- Task instructions
Return, exactly and in full, the lines of the records below starting at the one with "(metallic, no gap)" and ending at the one with "(G0W0 from PBEsol)", and no other lines.

- Source records
First-principles data

Formula  Space group  Theory  Harmonic mean of the directional hole effective masses [mₑ]  experimental value
zinc-blende GaP  F$\bar{4}$3m, no. 216  PBE+D3  0.199  hole mass 0.5 m_e (298 K)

{"compound": "rhombohedral BiScO₃", "space_group": "R3c", "system": "on the lattice of BiFeO3", "method": "HSEsol", "calculated band gap Eg [eV]": 4.04}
We ran r2SCAN+U on ZnNiO2 (R-3m) (remark: without scattering by spins) and found that its κL along a at room temperature (BTE, r2SCAN+U) is 12.09 W/m·K, its lattice thermal conductivity along the b axis at room temperature (BTE, r2SCAN+U) is 12.09 W/m·K, its κph ∥ c (300 K, BTE, r2SCAN with Hubbard U) is 12.15 W/m·K, its maximum directional κL at room temperature from the r2SCAN+U phonon Boltzmann transport equation is 12.15 W/m·K and its average lattice thermal conductivity of the isotopically pure crystal at room temperature (BTE, r2SCAN+U) is 12.37 W/m·K.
According to optB88-vdW, triclinic Zn3Cd3B2P2O14 (P1) (remark: doubtful: it includes the strain energy of another functional's geometry) has a mixing energy relative to Zn3BPO7 and Cd3BPO7 in the Cm structure of 0.085 meV atom⁻¹.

Computed values

TaGe2 (I4/mmm, tetragonal) / DFT (r2SCAN) / electric field gradient V_zz at Ta 3.94 ×10²¹ V/m² / quadrupole asymmetry parameter for tantalum 0.00 / Ta quadrupolar coupling constant C_Q (absolute value) 302 MHz / highest-frequency Ta NQR line 64.7 MHz / electric field gradient V_zz at Ge 0.73 ×10²¹ V/m² / quadrupole asymmetry parameter for germanium 0.00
Formula  Symmetry  System  Theory  Theoretical energy gap [eV]  measured
KMgP  P4/nmm  -  HSE  2.62  -
HgGa2Te4  I-4  in the unit cell of HgIn2Te4  GGA-PBE  0.48  -
zinc-blende AlAs  F-43m  ε_[001] = +1.6%, uniaxial  GW (G0W0 from PBE)  1.95  unstrained AlAs (cubic, F-43m): band gap 2.16 eV (indirect)
cubic BaF2  Fm-3m  -3% biaxial strain in the (111) plane  B3LYP  9.21  unstrained BaF2 (Fm-3m): band gap 10.5 eV
AlB2-type TaB2  P6/mmm  -  WC  0.00  band gap 0 eV (metallic, no gap)
InB3N4  P-43m  ε_biax = +1.5% in the (001) plane, all other strains zero  GW (G0W0 from PBE)  4.35  -
perovskite-type LuRh3B  -  in the unit cell of ScRh3B  GGA-PBE  0.00  -
B1 KBr  -  -  GW (G0W0 from PBE)  7.11  optical gap 6.7 eV (lowest absorption peak)
CaCu5-type LaCu5  -  -  DFT-LDA  0.00  band gap 0 eV (Haucke compound, a metal, no gap)
KLaTe2  R-3m  -  GW (G0W0 from PBEsol)  2.47  -
GaBPSb  P3m1  uniaxially strained by -4.5% along [0001], zero transverse strain  AM05  0.55  -
BeHfSi  P63/mmc  -  DFT-LDA  0.00  -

Calculated properties

ZnAl4As4S (space group R3m, no. 160), +2.4% biaxial strain in the (0001) plane
functional: PBEsol
remark: doubtful
static dielectric constant: 12

CGeSi3 (space group R3m, no. 160)
functional: AM05
density of states within about 0.2 eV of the Fermi level: 0.122 states/eV per atom

GaAl4PAs4 (space group Imm2, no. 44), at 3 GPa
functional: PBEsol
static dielectric constant: 12

Hf2ZrN (space group Cmmm, no. 65), +2.4% uniaxial strain along [010], other dimensions held
functional: r2SCAN
mean distance to the nearest neighbour: 2.244 Å
shortest distance from N to its first shell of neighbours: 2.182 Å
longest distance from N to its first shell of neighbours: 2.430 Å

Mo4W5 (space group P-3m1, no. 164), +4.5% shear strain between [1-100] and [0001]
functional: r2SCAN
density of states within about 0.2 eV of the Fermi level: 0.476 states/eV per atom
shear stress: 7.210 GPa

ScPdGa (space group P-6m2)
functional: PET-OMat-S (machine-learned potential)
volume: 18 Å³ per atom

Sr2CdBi2 (space group Cmc21, no. 36)
functional: r²SCAN0
volume: 35 Å³ per atom

TaNi6Ga (space group P-6m2, no. 187)
functional: PBEsol
remark: without LO-TO splitting
highest zone-center phonon: 288 cm⁻¹

MgIn2Hf3Ir6 (space group Immm, no. 71)
functional: r²SCAN+SOC
remark: doubtful: it includes the strain energy of another functional's geometry
formation energy: -0.8 eV per atom

Ta2ZrSi2C5 (space group P3m1), on the lattice of Ta2TiSi2C5
functional: PET-MAD-S 1.6 (machine-learned potential)
lowest optical phonon at the zone centre (negative if imaginary): 51.33 cm⁻¹

Sr2HgO2Cl2 (space group C2/m, no. 12)
functional: LAK
electron effective mass: 0.59 electron masses

monoclinic Ba2BiTaO6
functional: r²SCAN-L
calculated band gap: 2.7 eV
observed: Ba2BiTaO6 (R-3): band gap 3.2 eV (film, 40 nm, optical absorption)

GaIn2B2N5 (space group Cm, no. 8)
functional: PBEsol
formation energy: -0.3 eV per atom

HfTiCoNi (space group Amm2, no. 38)
functional: r2SCAN
density of states within about 0.2 eV of the Fermi level: 0.802 states/eV per atom
mean Fermi velocity: 2.626 10⁵ m/s

AgCu2Al3 (space group P-3m1, no. 164)
functional: PET-MAD-S 1.6 (machine-learned potential)
lowest optical phonon at the zone centre (negative if imaginary): 76.91 cm⁻¹

CsZnInF6 (space group P312, no. 149)
functional: AM05
volume: 20 Å³ per atom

Computed values

Task: estimate the r²SCAN-L result for lanthanum lutetium phosphide (LaLuP2) (space group P4/mmm, no. 123).
Answer: V/N 24.5 Å³/atom

Q: What does r²SCAN give for potassium calcium hafnium oxide (KCaHf2O6) (space group Cmmm, no. 65)?
A: The V/N is 13.6 Å³/atom.

Q: What does GGA-PBEsol give for Pb2Zn3Se3Te2 (space group R3m, no. 160) (under 1 GPa pressure)?
A: The V/N is 29.2 Å³/atom.

Q: What does r²SCAN give for iridium germanide (IrGe4) (space group P3121, no. 152) (under biaxial strain of -3% in the (0001) plane)?
A: The V/N is 16.8 Å³/atom.

Task: estimate the CHGNet 0.3.0 (machine-learned potential) result for reidite (ZrSiO4) (space group I41/a, no. 88).
Answer: V/N 10.2 Å³/atom
In the lab, it shows a volume of 9.81 Å³/atom (diffraction).

Q: What does r²SCAN give for ZrPd3Te2Se6 (space group P1, no. 1)?
A: The V/N is 23.7 Å³/atom.

Q: What does GGA-PBEsol give for hafnium tantalum germanide (HfTaGe) (space group I4/mmm, no. 139)?
A: The V/N is 17.9 Å³/atom.

Task: estimate the r²SCAN+D3(BJ)-ATM result for intermetallic Ta3AgAu (space group Cm, no. 8).
Answer: V/N 17.4 Å³/atom

Task: estimate the rev-vdW-DF2 result for vanadium hafnium tantalum selenide (VHfTaSe6) (space group R3, no. 146).
Answer: V/N 22.4 Å³/atom

Q: What does HSE give for SrIn2O4 (space group Ama2)?
A: The V/N is 17.8 Å³/atom.
In the lab, SrIn2O4 (Pnma) shows a volume of 13.10 Å³/atom (diffraction).

Task: estimate the r²SCAN result for Sn6Ge7C3 (space group Pm, no. 6).
Answer: V/N 24.3 Å³/atom

Task: estimate the r²SCAN result for ZrTi2GeO8 (space group Cm, no. 8).
Answer: V/N 11.9 Å³/atom

Q: What does GGA-PBEsol give for Cd5Se3Te2 (space group C2/m) (at 1.5 GPa)?
A: The V/N is 23.8 Å³/atom.

Q: What does HSE give for BeMg3TeS3 (space group Amm2, no. 38)?
A: The V/N is 22.7 Å³/atom.

Task: estimate the PET-MAD-S 1.6 (machine-learned potential) result for Y2IrPd3 (space group R-3m).
Answer: V/N 18.4 Å³/atom

Q: What does GGA-PBEsol give for barium lanthanum telluride (BaLa3Te4) (space group Cmmm, no. 65)?
A: The V/N is 34.4 Å³/atom.

Q: What does PET-OMat-S (machine-learned potential) give for intermetallic Sn2CuIn2 (space group C2/m, no. 12)?
A: The V/N is 24.2 Å³/atom.

Q: What does MACE-MPA-0 (machine-learned potential) give for rubidium molybdenum bromide (RbMoBr6) (space group R-3m, no. 166)?
A: The V/N is 36.1 Å³/atom.

Q: What does r²SCAN give for intermetallic Y4PdAl3 (space group Pmm2, no. 25)?
A: The V/N is 24.3 Å³/atom.

Task: estimate the r²SCAN result for sodium molybdenum indium fluoride (NaMoIn2F6) (space group Fm-3m, no. 225).
Answer: V/N 15.8 Å³/atom

Task: estimate the MACE-MPA-0 (machine-learned potential) result for intermetallic Fe2Co2Cu5Au3 (space group Cm, no. 8).
Answer: V/N 13.6 Å³/atom

Task: estimate the MACE-MPA-0 (machine-learned potential) result for barium calcium hafnium oxide (Ba3CaHf2O8) (space group P-3m1, no. 164).
Answer: V/N 18.6 Å³/atom

Q: What does PET-OMAD-S (machine-learned potential) give for lithium niobium oxide (LiNbO3) (space group P4mm, no. 99)?
A: The V/N is 12.5 Å³/atom.
Experimentally, LiNbO3 (R3c) has a volume of 10.62 Å³/atom (diffraction).

Q: What does PET-OMat-S (machine-learned potential) give for copper mercury tin sulfide (Cu2HgSnS4) (space group Fmm2, no. 42)?
A: The V/N is 21.9 Å³/atom.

- Exercise result
AlB2-type TaB2  P6/mmm  -  WC  0.00  band gap 0 eV (metallic, no gap)
InB3N4  P-43m  ε_biax = +1.5% in the (001) plane, all other strains zero  GW (G0W0 from PBE)  4.35  -
perovskite-type LuRh3B  -  in the unit cell of ScRh3B  GGA-PBE  0.00  -
B1 KBr  -  -  GW (G0W0 from PBE)  7.11  optical gap 6.7 eV (lowest absorption peak)
CaCu5-type LaCu5  -  -  DFT-LDA  0.00  band gap 0 eV (Haucke compound, a metal, no gap)
KLaTe2  R-3m  -  GW (G0W0 from PBEsol)  2.47  -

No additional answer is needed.